InfoSphere Information Server How To: Caching 'Time Saver' in DataStage Transformer

This blog discusses simplification of even the most complicated data integration challenges. When we can achieve that, and make data processing more efficent, it's the best of both worlds. The new cache mechanism is a benefit to both of those goals.

The Transformer Cache is an in-memory storage mechanism that is available from within the Transformer stage and is used to help solve complex data integration scenarios. The cache is a first-in/first-out (i.e. FIFO) construct and is accessible to the developer via two new functions:

SaveInputRecord: stores an input row to back of the cache

GetInputRecord: retrieves a saved row from the front of the cache

These functions should be called from the stage variable or loop variable sections of the transformer in most cases. Developers will find the cache most useful when a set of records need to be analyzed as a single unit and then have a result of that data appended to each record in the group.

Here are few scenarios discussed by Tony in detail where using a cache will prove VERY helpful:

The input data set is sorted by fund id and valuation date in ascending order. We have an unknown number of records for each fund. The requirement is to output the five most recent valuations for any fund and if there are not at least five, do not output any.

****************

_Exercise details_: In one to three sentences, explain what the Transformer Cache described in the DataStage text is used for and when developers will find it most useful.

_Extracted data_:

****************

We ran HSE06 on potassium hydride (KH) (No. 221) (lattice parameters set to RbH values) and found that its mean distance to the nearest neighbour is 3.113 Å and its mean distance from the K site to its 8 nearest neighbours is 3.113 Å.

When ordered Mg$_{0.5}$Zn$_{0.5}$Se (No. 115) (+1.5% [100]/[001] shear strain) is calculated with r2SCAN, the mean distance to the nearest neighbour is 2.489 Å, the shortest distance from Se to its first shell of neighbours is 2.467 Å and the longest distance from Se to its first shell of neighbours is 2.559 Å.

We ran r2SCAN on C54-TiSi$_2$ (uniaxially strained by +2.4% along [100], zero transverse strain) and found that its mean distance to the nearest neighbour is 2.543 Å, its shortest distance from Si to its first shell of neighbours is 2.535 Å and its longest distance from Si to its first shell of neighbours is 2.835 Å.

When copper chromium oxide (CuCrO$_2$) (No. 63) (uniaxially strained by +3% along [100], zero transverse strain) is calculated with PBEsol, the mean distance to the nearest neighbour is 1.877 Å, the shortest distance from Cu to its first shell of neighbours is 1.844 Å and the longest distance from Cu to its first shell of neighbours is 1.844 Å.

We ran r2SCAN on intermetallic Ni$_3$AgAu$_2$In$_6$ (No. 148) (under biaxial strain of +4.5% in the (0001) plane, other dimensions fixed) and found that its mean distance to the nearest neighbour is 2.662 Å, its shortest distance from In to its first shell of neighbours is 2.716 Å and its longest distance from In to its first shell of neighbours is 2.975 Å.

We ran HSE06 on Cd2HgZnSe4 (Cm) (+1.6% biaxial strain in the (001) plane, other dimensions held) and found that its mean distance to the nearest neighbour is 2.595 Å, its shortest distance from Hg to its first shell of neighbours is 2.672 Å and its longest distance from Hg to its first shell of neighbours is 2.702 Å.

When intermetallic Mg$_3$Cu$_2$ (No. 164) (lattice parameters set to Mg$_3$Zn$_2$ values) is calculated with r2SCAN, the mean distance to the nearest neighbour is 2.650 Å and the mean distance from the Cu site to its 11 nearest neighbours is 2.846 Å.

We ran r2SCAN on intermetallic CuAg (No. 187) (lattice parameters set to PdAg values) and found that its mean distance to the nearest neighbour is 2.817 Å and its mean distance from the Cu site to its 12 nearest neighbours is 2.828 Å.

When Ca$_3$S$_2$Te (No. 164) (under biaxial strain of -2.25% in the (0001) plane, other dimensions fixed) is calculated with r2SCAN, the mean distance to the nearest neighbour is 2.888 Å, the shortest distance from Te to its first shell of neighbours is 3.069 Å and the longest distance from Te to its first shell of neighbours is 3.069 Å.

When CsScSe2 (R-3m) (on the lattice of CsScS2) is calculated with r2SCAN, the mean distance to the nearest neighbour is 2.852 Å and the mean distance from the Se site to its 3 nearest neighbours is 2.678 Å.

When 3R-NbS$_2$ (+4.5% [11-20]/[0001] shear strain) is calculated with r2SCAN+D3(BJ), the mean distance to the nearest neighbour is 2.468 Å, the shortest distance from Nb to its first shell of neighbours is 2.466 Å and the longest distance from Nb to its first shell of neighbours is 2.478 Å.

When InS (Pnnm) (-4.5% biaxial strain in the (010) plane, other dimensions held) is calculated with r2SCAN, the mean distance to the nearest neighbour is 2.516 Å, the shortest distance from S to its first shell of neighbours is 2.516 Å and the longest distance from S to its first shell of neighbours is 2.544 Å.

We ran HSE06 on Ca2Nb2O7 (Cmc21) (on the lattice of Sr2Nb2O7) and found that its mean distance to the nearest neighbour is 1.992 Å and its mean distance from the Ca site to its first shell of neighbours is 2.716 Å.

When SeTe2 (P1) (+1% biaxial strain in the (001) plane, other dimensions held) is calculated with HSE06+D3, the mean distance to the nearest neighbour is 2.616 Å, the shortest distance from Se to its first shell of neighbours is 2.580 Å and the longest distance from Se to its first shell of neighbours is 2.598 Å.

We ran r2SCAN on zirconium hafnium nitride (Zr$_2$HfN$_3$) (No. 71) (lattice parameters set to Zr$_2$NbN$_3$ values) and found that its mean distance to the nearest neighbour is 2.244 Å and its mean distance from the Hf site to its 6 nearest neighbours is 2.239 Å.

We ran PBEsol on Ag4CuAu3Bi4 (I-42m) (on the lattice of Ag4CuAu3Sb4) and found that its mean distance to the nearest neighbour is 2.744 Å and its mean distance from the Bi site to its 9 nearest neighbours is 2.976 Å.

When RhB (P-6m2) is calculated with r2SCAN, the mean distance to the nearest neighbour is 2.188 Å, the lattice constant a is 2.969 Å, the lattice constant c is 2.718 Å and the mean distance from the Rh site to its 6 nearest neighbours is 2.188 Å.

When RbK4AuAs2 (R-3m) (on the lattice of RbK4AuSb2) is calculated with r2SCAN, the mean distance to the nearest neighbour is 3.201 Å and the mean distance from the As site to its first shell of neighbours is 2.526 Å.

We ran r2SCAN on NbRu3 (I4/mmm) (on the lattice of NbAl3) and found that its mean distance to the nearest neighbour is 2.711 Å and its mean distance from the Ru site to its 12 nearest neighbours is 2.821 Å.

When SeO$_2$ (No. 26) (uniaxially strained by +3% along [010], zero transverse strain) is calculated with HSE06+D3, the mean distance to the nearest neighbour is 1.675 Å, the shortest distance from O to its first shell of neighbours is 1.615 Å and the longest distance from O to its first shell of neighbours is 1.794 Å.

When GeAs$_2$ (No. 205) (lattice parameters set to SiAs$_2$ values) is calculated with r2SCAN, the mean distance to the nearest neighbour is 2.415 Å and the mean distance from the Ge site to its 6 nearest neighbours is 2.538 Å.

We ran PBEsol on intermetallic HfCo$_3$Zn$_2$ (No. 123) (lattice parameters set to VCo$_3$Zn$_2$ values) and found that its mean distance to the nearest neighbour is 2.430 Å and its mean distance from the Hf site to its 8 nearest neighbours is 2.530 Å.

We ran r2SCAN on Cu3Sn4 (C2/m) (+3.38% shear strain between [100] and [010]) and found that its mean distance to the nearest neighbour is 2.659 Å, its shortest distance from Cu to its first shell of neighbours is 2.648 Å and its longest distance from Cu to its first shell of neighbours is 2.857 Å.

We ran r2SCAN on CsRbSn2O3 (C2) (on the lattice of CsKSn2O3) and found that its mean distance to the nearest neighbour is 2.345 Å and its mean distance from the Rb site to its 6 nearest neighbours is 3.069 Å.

****************

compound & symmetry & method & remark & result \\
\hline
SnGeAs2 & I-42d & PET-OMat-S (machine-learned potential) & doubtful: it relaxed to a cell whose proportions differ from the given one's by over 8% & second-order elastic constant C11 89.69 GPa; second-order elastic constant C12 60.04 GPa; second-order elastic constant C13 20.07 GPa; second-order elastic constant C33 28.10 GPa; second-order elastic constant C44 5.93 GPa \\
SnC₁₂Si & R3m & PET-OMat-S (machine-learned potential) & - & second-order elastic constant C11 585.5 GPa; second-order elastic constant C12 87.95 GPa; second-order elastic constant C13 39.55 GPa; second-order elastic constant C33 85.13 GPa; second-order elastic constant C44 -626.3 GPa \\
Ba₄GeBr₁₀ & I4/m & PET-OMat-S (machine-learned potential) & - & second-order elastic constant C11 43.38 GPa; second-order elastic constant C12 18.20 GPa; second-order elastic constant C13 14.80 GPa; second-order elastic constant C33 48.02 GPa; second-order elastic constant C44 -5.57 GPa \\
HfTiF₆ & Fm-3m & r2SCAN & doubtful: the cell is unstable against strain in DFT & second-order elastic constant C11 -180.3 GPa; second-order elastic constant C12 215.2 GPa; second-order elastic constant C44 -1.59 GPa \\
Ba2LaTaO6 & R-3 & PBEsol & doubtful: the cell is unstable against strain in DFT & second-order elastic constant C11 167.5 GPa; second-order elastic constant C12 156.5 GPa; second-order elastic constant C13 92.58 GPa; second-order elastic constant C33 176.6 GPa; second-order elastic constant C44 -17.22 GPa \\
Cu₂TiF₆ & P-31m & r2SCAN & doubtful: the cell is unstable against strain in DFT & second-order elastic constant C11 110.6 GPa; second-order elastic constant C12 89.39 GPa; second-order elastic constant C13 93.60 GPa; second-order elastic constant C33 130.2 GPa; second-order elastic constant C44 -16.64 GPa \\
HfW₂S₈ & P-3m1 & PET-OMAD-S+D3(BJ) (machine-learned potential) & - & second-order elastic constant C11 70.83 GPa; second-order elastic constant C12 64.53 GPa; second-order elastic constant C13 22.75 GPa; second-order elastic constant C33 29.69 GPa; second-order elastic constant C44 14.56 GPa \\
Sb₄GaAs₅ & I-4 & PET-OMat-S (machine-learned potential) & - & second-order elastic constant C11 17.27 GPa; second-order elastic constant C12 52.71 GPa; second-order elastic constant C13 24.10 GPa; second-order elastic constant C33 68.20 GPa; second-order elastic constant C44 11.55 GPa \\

****************

_Answer to this problem_: The Transformer Cache is used to help solve complex data integration scenarios. Developers will find it most useful when a set of records needs to be analyzed as a single unit and a result of that data then has to be appended to each record in the group.